## AIM OF THE EXERCISE
Go over the data below line by line, and state how many lines contain the string "diffraction". Give the number only.
★ ★ ★ ★
DFT results

HSE06 hybrid DFT predicts that PbGe3O8 (space group #10) has a computed band gap of 2.06 eV.
WC predicts that AlAuRuMn (space group #216) has a magnetization M of 1.04 μ_B/atom.
r2SCAN meta-GGA predicts that VMnF6 (space group #148) has a D(E) averaged from about 0.2 eV below to about 0.2 eV above EF of 0.499 states/eV per atom, a spin polarization near EF of 100 % and a maximum spin magnetic moment on a single atom of 4.162 μ_B.
N12 predicts that silver gallium selenide (AgGaSe2) (space group #38) has a D(E) averaged from about 0.4 eV below to about 0.4 eV above EF of 0.218 states/eV per atom.
DFT (PBEsol) predicts that MnMo2Ta (space group #71) has a computed band gap of 0.00 eV.
r²SCAN+SOC gives CuYSrSe3 (space group #63) (remark: doubtful: it includes the strain energy of another functional's geometry) a formation energy of -1.81 eV per atom.
r2SCAN meta-GGA predicts that Cu2LaAsP (space group #107) (constrained to the LaRu2AsP lattice) has a mean NN distance of 2.550 angstrom and an average distance from the Cu site to its 4 nearest neighbors of 2.426 angstrom.
PET-MAD-S 1.6 (machine-learned potential) predicts that NbWSi (space group #59) (remark: doubtful: it relaxed to a cell whose proportions differ from the given one's by over 8%) has a mean atomic volume of 15.6 Å³ per atom.
r2SCAN meta-GGA gives Hf2TaSn (space group Cmcm) a formation energy of -0.22 eV per atom.
PET-MAD-S 1.6 (machine-learned potential) predicts that CsAgPo (space group P4/nmm) (+2% biaxial strain in the (001) plane) (remark: without LO-TO splitting) has a highest-frequency Γ mode without LO–TO splitting of 84 cm⁻¹.
LDA+SOC predicts that AuRu2Ca3 (space group #123) (remark: doubtful) has a magnetization M of 0.31 μ_B/atom.
DFT (PBEsol) gives Na6H4IBr (space group #12) a computed direct band gap of 2.616 eV.
HSE06 hybrid DFT predicts that Al2Pt3Mo (space group #123) (constrained to the MoRh3Al2 lattice) has a frequency of the lowest Γ-point optical mode (negative values denote imaginary frequencies) of 75.80 cm⁻¹.
r²SCAN+rVV10 gives RuCrVTa (space group #99) a D(E) averaged from about 0.2 eV below to about 0.2 eV above EF of 0.351 states/eV per atom and an avg. Fermi velocity vF of 3.794 10⁵ m/s.
AM05 gives WAl (space group Fd-3m) a formation energy of -0.03 eV per atom.
DFT-LDA gives WCaF6 (space group #225) (remark: doubtful: the average over energy may be far from the value at the Fermi level itself, and can even change the other way) a D(E) averaged from about 0.2 eV below to about 0.2 eV above EF of 1.730 states/eV per atom.
PET-MAD-S 1.6 (machine-learned potential) gives InTi3B (space group #221) a formation energy of -0.48 eV per atom.
r²SCAN+D3(BJ)-ATM+SOC predicts that YSc3In2N6 (space group P3m1) (+4.5% biaxial strain in the (10-10) plane) has a strain energy of 58.66 meV atom⁻¹ and a direction-averaged in-plane stress σip (positive for tension) of 15.62 GPa.
r2SCAN meta-GGA gives Ga4InBP6 (space group #156) a CBM effective mass of 0.20 m0.
HSE06 hybrid DFT gives CGe2Pb5 (space group I-42m) a computed band gap of 0.00 eV.
DFT (PBEsol) predicts that CaCs2S2O8 (space group #166) (remark: doubtful) has a hole eff. mass (directional harmonic avg.) of 9.115 m0.
r2SCAN meta-GGA gives In2AlLaO6 (space group #148) a mean atomic volume of 13.9 Å³ per atom.
PET-MAD-S 1.6 (machine-learned potential) predicts that Sr3BaAsGe3 (space group #25) has a formation energy of -0.82 eV per atom.
Experiment gives Al0.5In0.5P (alloy, F-43m) a smallest direct gap of 2.61 eV (film, 6e+17 carriers per cm³, p-type cladding layer in laser structure, photoreflectance). evGW0@PBEsol gives AlInP2 (space group #115) (biaxial ε∥ = +2%, (001) plane) a computed band gap of 2.29 eV.
When Ni2B (I4/mcm) is measured, the volume is 8.82 Å³/atom (diffraction). DFT (PBEsol) predicts that dinickel boride (Ni2B) (space group #12) has a mean atomic volume of 8.7 Å³ per atom.
r2SCAN meta-GGA predicts that MgHe2TiF6 (space group #225) (remark: doubtful) has a CBM effective mass of 6.27 m0.
Measurements on SnZnBa (P63/mmc) find a volume of 31.37 Å³/atom (diffraction). optB88-vdW gives SnZnBa (space group #194) a mean atomic volume of 31.6 Å³ per atom.
revTPSS predicts that Al9Y2Sr (space group #166) (constrained to the LaY2Al9 lattice) has a D(E) averaged from about 0.4 eV below to about 0.4 eV above EF of 0.461 states/eV per atom.
optB86b-vdW predicts that Pt3Cu2 (space group R-3m) has a D(E) averaged from about 0.2 eV below to about 0.2 eV above EF of 0.858 states/eV per atom.
PET-OMat-S (machine-learned potential) predicts that Cu5Ag (space group #65) has a mean atomic volume of 12.8 Å³ per atom.
In the lab, BaF2 (Fm-3m) shows a = 6.2 Å (fluorite type) and a density of 4.893 g/cm³ (cubic, 298 K). r2SCAN meta-GGA predicts that cubic BaF2 (space group Fm-3m) (started as fluorite) has a unit cell dimension a of 6.187 angstrom, a theoretical density of 4.917 g/cm³, a mean NN distance of 2.679 angstrom and a minimum nearest-neighbour distance for Ba of 2.679 angstrom.
Measurements on unstrained Rh3Ti (Pm-3m) find a band gap of 0 eV (a metal, no gap). rMS-RPBEl gives L12 Rh3Ti (-1.5% strain applied along the [001] axis) a computed band gap of 0.00 eV.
★ ★ ★ ★
## REPLY TO THE TASK
2